Definition
A positive-displacement pump that uses two meshing gears rotating inside a close-fitting housing to move fluid. Fluid is drawn into the spaces between the gear teeth on the inlet side, carried around the outside of the gears against the housing wall, and forced out the discharge side as the teeth re-mesh. Each rotation moves a fixed volume of fluid, so output is steady and predictable for a given pump speed.
Plain English
A pump with two interlocking gears inside a sealed case. As the gears turn, they trap fluid between their teeth and the case wall and push it from the inlet to the outlet. Every turn moves the same amount of fluid.
Context Anchor
Seen in aircraft hydraulic, fuel, and oil system descriptions, especially when explaining how fluid flow or pressure is produced.
Derivation
“Gear” commonly means a toothed wheel used to transfer motion. “Pump” means a device that moves fluid.
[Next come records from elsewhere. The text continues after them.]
# A fitted model's guesses for possibly hypothetical materials (not calculations)

Calculations on the R-3m RbTbSe2(10-11)/I-42d CuInS2(110) heterojunction with ML-r2SCAN+rVV10 with HSE06 band edges (remark: 4f levels left out) yield a valence band discontinuity ΔEv (positive if higher in RbTbSe2) of -0.18 eV.
With ML-r2SCAN, we obtain for tetragonal Cu4In2Rh(001) (No. 139) a r²SCAN adsorption energy of S of -1.12 eV.
Calculations on P-3m1 Ti2O(01-11) on Pnnm OsAs2(010) with ML-r2SCAN+rVV10 (remark: this method failed a lab check) yield a work per unit area to separate the interface into two free surfaces of 2.70 J m-2.
Calculations on tetragonal BeFr3H5 (No. 140) with ML-HSE06 yield an estimated Eg of 3.46 eV.
With ML-r2SCAN+rVV10, we obtain for amorphous Si72Ni28 oxide (remark: a learned potential made the glass) a ΔE_form of -2.73 eV atom⁻¹.
With ML-r2SCAN, we obtain for cubic K2RbP(111) (No. 225) an ionization energy of 1.63 eV.
Calculations on AuMg (R3m) with ML-PBEsol yield an elastic shear modulus of 28.6 GPa.
With ML-r2SCAN, we obtain for Dy3AlO6 (Cmc21) (remark: without LO-TO splitting) an ω_max(Γ) of 762 1/cm.
Calculations on hexagonal MnLiP3O9 (No. 188) with ML-r2SCAN+U+rVV10 yield an estimated Eg of 4.64 eV.
Calculations on V4SiN2 (Cmcm) with ML-r2SCAN, quasi-harmonic to first order yield a r2SCAN-calculated average linear thermal expansivity at T = 300 K of 7.5 ppm/K.
With ML-r2SCAN, we obtain for monoclinic In3Cu2La2 (No. 12) an elastic shear modulus of 29.9 GPa.
Calculations on monoclinic AlTa3SmCsO11 (No. 13) with ML-r2SCAN+rVV10 yield a static dielectric constant of 17.2.
Calculations on amorphous Fe71Co13B16 with ML-r2SCAN (remark: a learned potential made the glass; the modulus is about 15% above a fully relaxed glass's) yield a Young's modulus (Y) of 168 GPa.
With ML-r2SCAN+rVV10, we obtain for orthorhombic PdCs2Br2Cl2 (No. 65) a hole mass of 6.0 m_e.
Calculations on Zr2Ni on O-terminated diamond(111) with ML-r2SCAN with HSE06 band edges (remark: this method failed a lab check) yield a Schottky barrier height for electrons of 3.62 eV.
With ML-r2SCAN+rVV10 with HSE06 band edges, we obtain for 1L PtTe2 contacted by TaC(100) (remark: this method failed a lab check) a Schottky barrier height for electrons of 0.53 eV.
{"compound": "melt-quenched amorphous Se-Sb-Te-As (17 at.% Sb, 7 at.% Te and 5 at.% As, balance Se)", "method": "ML-r2SCAN with HSE06's shift", "remark": "a learned potential made the glass; this method failed a lab check", "predicted optical gap E_opt from Tauc extrapolation [eV]": 1.13}
{"compound": "Na₂B₂S₅ (010)", "space_group": "No. 62", "system": "from the bulk band edges", "method": "ML-r2SCAN+rVV10", "E_vac − E_VBM [eV]": 5.55}
{"compound": "body-centered cubic Na (110) on a trirutile MgSb₂O₆ (100) substrate", "method": "ML-r2SCAN+rVV10 with HSE06 band edges", "remark": "this method failed a lab check", "electron Schottky barrier [eV]": -0.25}
{"compound": "junction between InAlP (In fraction 0.875) and CdSTe (Te fraction 0.125) on a (001) Zn₀.₃₇₅Cd₀.₆₂₅Se substrate", "method": "ML-HSE06 + spin-orbit coupling", "remark": "this method failed a lab check", "CBO (CdS₀.₈₇₅Te₀.₁₂₅ relative to In₀.₈₇₅Al₀.₁₂₅P) [eV]": -0.36}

Together, “gear-type pump” describes a pump whose main moving parts are gears.
Why Pilots Care
Gear-type pumps are workhorses in aircraft hydraulic and lubrication systems. Knowing they are positive-displacement helps explain why these systems need pressure relief valves -- the pump will keep pushing fluid regardless of downstream pressure, which can cause damage if there is no relief path.
Analogy
Picture two close-fitting toothed wheels turning together. Fluid gets carried around the outside edges between the teeth and the case, then is squeezed out at the other side.
Intuition Check
“Gear-type” does not mean a pump used only for landing gear. Here, “gear” means the toothed wheels inside the pump that move the fluid.
Example Sentence 1
The engine-driven gear-type pump supplies pressurized oil to the lubrication system whenever the engine is running.
Example Sentence 2
During inspection the mechanic checked the gear-type pump for scoring on the gear teeth.